Fifty years ago, the world's attention was on Mississippi as the struggle for civil rights heated up across the state.
As Adam May reports, veterans of the civil rights movement are celebrating the election of Jackson’s new mayor. Chokwe Lumumba is a human rights lawyer, has a radical past and speaks openly of revolution. He also won 87 percent of the vote.
Now that he's in office, Lumumba said he wants to bring more economic fairness to his city, which is one of the poorest in the country. He has plans to "insource" more jobs to Jackson and overhaul how the city works with minority-owned business contractors.
On the national level, Mayor Lumumba said he's one of the people who made it possible for Barack Obama to be elected president, but thinks the president is being too conservative. The mayor said the president should address historical and continuing discrimination against blacks.
"He should be talking about reparations," Lumumba said. "And I know that people think that that's ridiculous in some respects, but it's not ridiculous.
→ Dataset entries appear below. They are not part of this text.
Relaxed structures: I4/mmm In(101) on Fm-3m HfB12(111)

7 cells of In(101) on 3 of HfB12(111), with [12-1] along [1-21]; the film is strained by +3.1% and +2.4% in the plane and −4.6% along its normal. The learned potential PET-MAD placed the film on the substrate, for up to three pairs of terminations. DFT then relaxed up to 6 Å on each side of the interface, with the rest of the substrate held and the rest of the film rigid, and the same atoms of each slab alone.

The interface (B108Hf9In35), relaxed in r2SCAN+rVV10:
152
Lattice="0 9.0185 0 -7.8103 -4.5093 0 0 0 38.4" pbc="T T F"
B -6.008 -2.543 7.258
B -4.405 -2.54 7.257
B -7.806 0.581 7.256
B -2.599 0.581 7.256
B -7.009 1.969 7.257
B -3.404 1.966 7.258
B -1.802 1.969 7.257
B -5.203 5.09 7.256
B -0.801 6.475 7.258
Hf -5.213 0.007 8.145
Hf -0.007 0.007 8.145
Hf -2.61 4.516 8.145
B -6.942 -2.001 8.506
B -3.472 -2.003 8.508
B -7.809 -0.497 8.507
B -2.602 -0.497 8.507
B -6.075 2.506 8.508
B -4.339 2.508 8.506
B -0.868 2.506 8.508
B -5.205 4.012 8.507
B -1.735 7.017 8.506
B -6.931 -3.031 9.972
B -6.047 -1.502 9.974
B -4.369 -1.501 9.975
B -6.927 0.025 9.975
B -3.488 0.025 9.973
B -1.721 0.025 9.975
B -6.088 1.479 9.975
B -4.328 1.478 9.972
B -0.882 1.479 9.975
B -6.972 3.008 9.975
B -3.443 3.007 9.974
B -1.765 3.008 9.975
B -6.092 4.534 9.973
B -4.324 4.534 9.975
B -0.885 4.534 9.973
B -3.485 5.988 9.975
B -1.724 5.987 9.972
B -0.84 7.517 9.974
B -6.926 -0.992 11.422
B -3.487 -0.992 11.422
B -1.719 -0.992 11.422
B -5.206 1.986 11.421
B 0.001 1.986 11.421
B -6.09 3.517 11.422
B -4.323 3.517 11.422
B -0.883 3.517 11.422
B -2.603 6.496 11.421
Hf -5.207 -3.006 12.098
Hf -2.603 1.503 12.098
Hf 0 6.012 12.098
B -6.091 -0.51 12.78
B -4.323 -0.51 12.78
B -0.884 -0.51 12.78
B -5.207 1.021 12.78
B 0 1.021 12.78
B -6.926 3.999 12.78
B -3.487 3.999 12.78
B -1.719 3.999 12.78
B -2.603 5.53 12.78
B -6.926 -2.978 14.223
B -6.091 -1.531 14.223
B -4.323 -1.531 14.223
B -6.975 0 14.223
B -3.439 0 14.223
B -1.768 0 14.223
B -6.091 1.531 14.223
B -4.323 1.531 14.223
B -0.884 1.531 14.223
B -6.926 2.978 14.223
B -3.487 2.978 14.223
B -1.719 2.978 14.223
B -6.042 4.509 14.223
B -4.371 4.509 14.223
B -0.835 4.509 14.223
B -3.487 6.04 14.223
B -1.719 6.04 14.223
B -0.884 7.487 14.223
B -6.928 -3.997 15.665
B -5.208 -1.019 15.665
B -6.088 0.512 15.663
B -4.323 0.51 15.664
B -0.883 0.508 15.663
B -2.602 3.489 15.668
B -3.484 5.018 15.665
B -1.719 5.019 15.668
B 0.001 7.999 15.665
Hf -2.614 -1.49 16.562
Hf -5.221 3.009 16.561
Hf -0.018 3.019 16.558
B -6.094 -3.511 17.029
B -5.208 -1.983 17.029
B -6.928 0.999 17.028
B -3.49 0.995 17.027
B -1.725 0.992 17.028
B -2.605 2.525 17.036
B -4.325 5.506 17.031
B -0.885 5.504 17.035
B -0.002 7.036 17.03
B -6.973 -2.976 18.49
B -6.114 -1.49 18.489
B -4.327 -1.487 18.504
B -6.968 -0.019 18.482
B -3.47 -0.01 18.504
B -1.756 -0.019 18.496
B -6.066 1.534 18.494
B -4.364 1.529 18.489
B -0.863 1.538 18.481
B -6.931 3.013 18.505
B -3.509 3.019 18.5
B -1.724 3.02 18.51
B -6.082 4.494 18.502
B -4.368 4.491 18.491
B -0.87 4.496 18.51
B -1.762 6.043 18.499
B -3.467 6.05 18.489
B -0.9 7.528 18.496
In -2.642 4.544 20.339
In -5.238 -2.995 20.357
In -5.214 0.005 20.361
In -0.017 0.015 20.365
In -7.804 1.48 20.385
In -2.591 1.526 20.38
In -4.09 0.804 23.068
In -0.106 7.637 23.065
In -5.871 -2.599 23.217
In -2.275 4.326 23.216
In -7.111 0.165 23.371
In -1.096 1.498 23.385
In -5.071 3.513 23.665
In -2.965 7.193 23.688
In -5.193 -1.323 26.266
In -1.845 -0.678 26.266
In -7.424 1.254 26.266
In -4.077 1.898 26.266
In -0.73 2.543 26.266
In -6.308 4.475 26.266
In -2.961 5.119 26.266
In -7.065 -0.701 28.785
In -3.718 -0.056 28.785
In -0.371 0.588 28.785
In -5.949 2.52 28.785
In -2.602 3.164 28.785
In -4.834 5.741 28.785
In -1.486 6.385 28.785
In -6.705 -2.641 31.417
In -5.589 0.58 31.417
In -2.242 1.224 31.417
In -4.473 3.801 31.417
In -1.126 4.445 31.417
In -3.357 7.022 31.417
In -0.01 7.666 31.417

The strained slab of I4/mmm In(101) alone (In35), relaxed in r2SCAN+rVV10:
35
Lattice="0 9.0185 0 -7.8103 -4.5093 0 0 0 24" pbc="T T F"
In -7.32 -3.258 6.849
In -6.205 -0.037 6.849
In -2.857 0.607 6.849
In -5.089 3.184 6.849
In -1.742 3.828 6.849
In -3.973 6.405 6.849
In -0.626 7.049 6.849
In -5.99 -2.035 9.438
In -2.642 -1.391 9.438
In -4.874 1.186 9.438
In -1.527 1.83 9.438
In -7.105 3.763 9.438
In -3.758 4.407 9.438
In -0.411 5.051 9.438
In -4.599 -0.823 11.995
In -1.252 -0.178 11.995
In -6.83 1.754 11.995
In -3.483 2.398 11.995
In -0.136 3.042 11.995
In -5.715 4.975 11.995
In -2.367 5.619 11.995
In -7.587 -3.422 14.515
In -6.471 -0.201 14.515
In -3.124 0.443 14.515
In -5.356 3.02 14.515
In -2.008 3.664 14.515
In -4.24 6.241 14.515
In -0.893 6.885 14.515
In -6.111 -2.141 17.147
In -2.764 -1.497 17.147
In -4.995 1.08 17.147
In -1.648 1.724 17.147
In -7.227 3.656 17.147
In -3.879 4.301 17.147
In -0.532 4.945 17.147

The interface (B108Hf9In35), relaxed in r2SCAN+rVV10:
152
Lattice="0 9.0185 0 -7.8103 -4.5093 0 0 0 38.4" pbc="T T F"
B -3.834 -0.221 7.347
B -6.437 4.288 7.347
B -1.231 4.288 7.347
B -7.291 -3.232 7.358
B -4.688 1.277 7.358
B -2.084 5.786 7.358
B -6.392 1.313 7.647
B -1.185 1.313 7.647
B -3.789 5.822 7.647
B -6.366 -1.841 7.733
B -4.621 -1.72 7.672
B -7.367 -0.118 7.711
B -2.161 -0.118 7.711
B -3.763 2.669 7.733
B -7.224 2.789 7.672
B -2.018 2.789 7.672
B -4.764 4.391 7.711
B -1.16 7.178 7.733
B -7.776 -2.544 8.975
B -3.473 -0.929 8.98
B -5.172 1.965 8.975
B -6.077 3.58 8.98
B -0.87 3.58 8.98
B -2.569 6.474 8.975
B -6.957 -1.021 9.115
B -4.354 3.489 9.115
B -1.751 7.998 9.115
Hf -2.612 1.493 9.876
Hf -5.215 6.002 9.876
Hf -0.009 6.002 9.876
B -6.082 -0.512 10.433
B -4.314 -0.494 10.395
B -5.207 1.025 10.393
B 0 1.025 10.393
B -6.918 4.015 10.395
B -3.478 3.997 10.433
B -1.711 4.015 10.395
B -2.603 5.534 10.393
B -0.875 8.507 10.433
B -6.926 -2.978 11.859
B -6.091 -1.531 11.859
B -4.323 -1.531 11.859
B -6.975 0 11.859
B -3.439 0 11.859
B -1.768 0 11.859
B -6.091 1.531 11.859
B -4.323 1.531 11.859
B -0.884 1.531 11.859
B -6.926 2.978 11.859
B -3.487 2.978 11.859
B -1.719 2.978 11.859
B -6.042 4.509 11.859
B -4.371 4.509 11.859
B -0.835 4.509 11.859
B -3.487 6.04 11.859
B -1.719 6.04 11.859
B -0.884 7.487 11.859
B -6.926 -3.999 13.302
B -5.207 -1.021 13.302
B -6.091 0.51 13.302
B -4.323 0.51 13.302
B -0.884 0.51 13.302
B -2.603 3.488 13.302
B -3.487 5.02 13.302
B -1.719 5.02 13.302
B 0 7.998 13.302
Hf -2.603 -1.503 13.984
Hf -5.207 3.006 13.984
Hf 0 3.006 13.984
B -3.5 1.025 14.628
B -1.74 0.96 14.635
B -2.568 2.516 14.626
B -5.269 -1.989 14.681
B -6.955 0.923 14.718
B -7.739 2.53 14.707
B -6.061 5.446 14.679
B -4.295 5.553 14.688
B -0.932 5.565 14.708
B -6.976 -2.96 16.015
B -4.267 -1.504 16.011
B -3.484 -0.024 16.026
B -0.836 1.484 16.035
B -3.469 3.023 16.033
B -4.355 4.439 16.02
B -1.728 -0.066 16.067
B -4.389 1.523 16.065
B -6.071 1.574 16.141
B -1.676 3.03 16.052
B -0.797 4.47 16.121
B -0.931 7.465 16.131
B -6.841 -0.023 16.232
B -6.97 3.091 16.224
B -1.798 5.928 16.239
B -5.972 -1.502 16.309
B -6.118 4.582 16.302
B -3.512 5.92 16.316
B -2.628 0.484 17.479
B -3.461 2.019 17.474
B -1.711 1.983 17.469
B -6.203 -2.817 17.552
B -4.543 -2.24 17.553
B -4.867 5.049 17.551
B -7.719 0.456 17.709
B -6.941 2.101 17.705
B -0.938 6.452 17.709
Hf -5.053 0.259 18.049
Hf -2.448 4.241 18.042
Hf -0.3 -0.001 18.052
B -7.707 -0.728 18.944
B -2.645 -0.413 18.901
B -0.929 2.408 18.893
B -4.217 2.494 18.897
B -5.932 2.727 18.944
B -4.762 4.067 18.945
B -1.987 7.021 18.935
B -7.108 -2.41 18.951
B -3.733 -1.668 18.95
In -2.575 1.549 20.529
In -5.625 -1.328 20.619
In -6.457 4.788 20.632
In -3.551 5.529 20.636
In -5.786 1.589 21.029
In -0.841 4.404 21.055
In -1.093 7.716 21.063
In -1.181 0.662 23.281
In -6.643 -1.736 23.434
In -2.592 3.505 23.354
In -5.665 4.12 23.435
In -3.373 6.772 23.425
In -4.386 0.746 23.474
In -7.791 1.495 23.583
In -3.019 -0.587 26.074
In -6.367 0.058 26.074
In -0.788 1.99 26.074
In -4.135 2.634 26.074
In -7.482 3.279 26.074
In -1.904 5.211 26.074
In -5.251 5.855 26.074
In -7.085 -3.808 28.594
In -4.853 -1.231 28.594
In -2.622 1.346 28.594
In -5.969 1.99 28.594
In -0.39 3.923 28.594
In -3.737 4.567 28.594
In -1.506 7.144 28.594
In -6.7 -1.869 31.226
In -1.121 0.064 31.226
In -4.469 0.708 31.226
In -2.237 3.284 31.226
In -5.584 3.929 31.226
In -0.006 5.861 31.226
In -3.353 6.505 31.226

You know you can't kick around, go around here having everybody have collection agencies working on deadbeats, and at the same time you have a whole people who have been deprived of their rights for so long and who, who, who's place in society has been determined based upon those deprivations."
James Hendrix is a radio host and blogger who speaks to a more conservative audience. Hendrix said he has a big problem with Lumumba's past advocacy for black Americans to form their own country, but said the mayor could neutralize fears about his radical past if he succeeds.
"Right now people just want the roads fixed, they want the schools fixed, they want the crime fixed," Hendrix said, "and if he can do all those three, I suspect most of them won't even care about the rest."